Huawei chief financial officer Meng Wanzhou was detained Dec. 1 at Vancouver International Airport, where Canadian police acted on a provisional arrest warrant from the United States under an extradition treaty between countries.
Meng was released on bail of $10 million in cash and sureties Dec. 11 in Vancouver, and awaits possible extradition to the United States.
Minister of Foreign Affairs Chrystia Freeland stressed Canada is operating under its treaty obligations to the United States.
“There was no political involvement,” Freeland said. “Canada will very faithfully follow the rule of law.”
Meng is accused of conspiracy to defraud multiple international financial institutions in relation to international sanction violations. She’s the daughter of Ren Zhengfei, founder of Huawei, the world’s largest telecommunications equipment manufacturer. Ren is worth an estimated $3.2 billion.
B.C. Supreme Court Justice William Ehrcke ruled Meng must live under house arrest between 11 p.m. and 6 a.m. in her family’s multimillion-dollar Vancouver home and surrender her passports to RCMP, among other conditions.

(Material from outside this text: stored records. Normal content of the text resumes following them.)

Simulation summary

ZrGe (zirconium monogermanide) (Cmcm) by HISS+SOC (remark: doubtful: it includes the strain energy of another functional's geometry) → total energy with respect to the Fm-3m structure -36.84 meV/atom
Sr2AuP (R3m) by r²SCAN → total energy with respect to the Fm-3m structure 31.45 meV/atom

Simulation summary

| Compound | Symmetry | experimental value | Theory | Result |
|---|---|---|---|---|
| MoO₄Sr | P2₁/c | MoO4Sr (tetragonal, I41/a): thermal conductivity = 4.2 W/(m K) (single crystal, along c, 300 K) | Boltzmann equation in r2SCAN+U | fraction of the lattice thermal conductivity from wave-like tunneling at room temperature in r2SCAN with a Hubbard U correction 46 %; ratio of maximum to minimum directional lattice thermal conductivity at room temperature from the Boltzmann transport equation with r2SCAN+U 1.12; lowest directional κ_L at room temperature (r2SCAN+U, phonon BTE) 0.94 W/(m K); mean fractional phonon linewidth ⟨Γ/ω⟩ at room temperature from r²SCAN+U 6.8 %; directionally averaged κ_L at room temperature (BTE, r2SCAN+U) 1.01 W/(m K) |
| CoFe3(PO4)4 | Pm | - | Boltzmann equation in r2SCAN+U | fraction of the lattice thermal conductivity from wave-like tunneling at room temperature in r2SCAN with a Hubbard U correction 5 %; mean fractional phonon linewidth ⟨Γ/ω⟩ at room temperature from r²SCAN+U 1.8 % |
| Ca₂CuNi₂O₁₂V₃ | Iba2 | - | Boltzmann equation in r2SCAN+U | fraction of the lattice thermal conductivity from wave-like tunneling at room temperature in r2SCAN with a Hubbard U correction 40 %; mean fractional phonon linewidth ⟨Γ/ω⟩ at room temperature from r²SCAN+U 2.7 % |
| Mn₂NaO₁₂Pb₂V₃ | I4̄2d | - | Boltzmann equation in r2SCAN+U | fraction of the lattice thermal conductivity from wave-like tunneling at room temperature in r2SCAN with a Hubbard U correction 59 %; mean fractional phonon linewidth ⟨Γ/ω⟩ at room temperature from r²SCAN+U 5.0 % |
| CuMoO₄-III | - | - | Boltzmann equation in r2SCAN+U | fraction of the lattice thermal conductivity from wave-like tunneling at room temperature in r2SCAN with a Hubbard U correction 7 %; mean fractional phonon linewidth ⟨Γ/ω⟩ at room temperature from r²SCAN+U 2.2 % |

Federal government officials said Canada must respect obligations to extradition treaty partners and that Meng’s rights to due process in Canada’s courts will be respected.
Freeland said China was informed of Meng’s arrest the day it happened. Meng was given consular access that day, Freeland added.
The U.S. has 60 days to make a full extradition request to Ottawa after which Canada has 30 days to issue an authority to proceed to BC Supreme Court.
The court can reject extradition if it violates Canada’s Charter of Rights and Freedoms. Meng can also challenge charges made against her by the U.S. She can appeal a BC Supreme Court decision to both the BC Court of Appeal and then the Supreme Court of Canada.
However, officials agree this case could drag on like other such cases that have taken many years.
Should extradition be granted, the final decision to send Meng to the U.S. sits with federal minister of justice, currently Jody Wilson-Raybould.
The minister can refuse if surrender would result in oppressive or unjust treatment; if it would be inappropriate due to concerns around race, religion, nationality, ethnic origin or colour; or if the requesting country has the death penalty. In the last case, surrender can happen if the requesting country assures the death penalty would not be used.
Wilson-Raybould said in a statement that extradition involves a “careful balancing of the interests of the person sought for extradition against Canada’s international obligations.
“The person sought is able to challenge their extradition at multiple levels, both before the superior and appellate courts in Canada, and by making submissions to me on the issue of surrender,” Wilson-Raybould said.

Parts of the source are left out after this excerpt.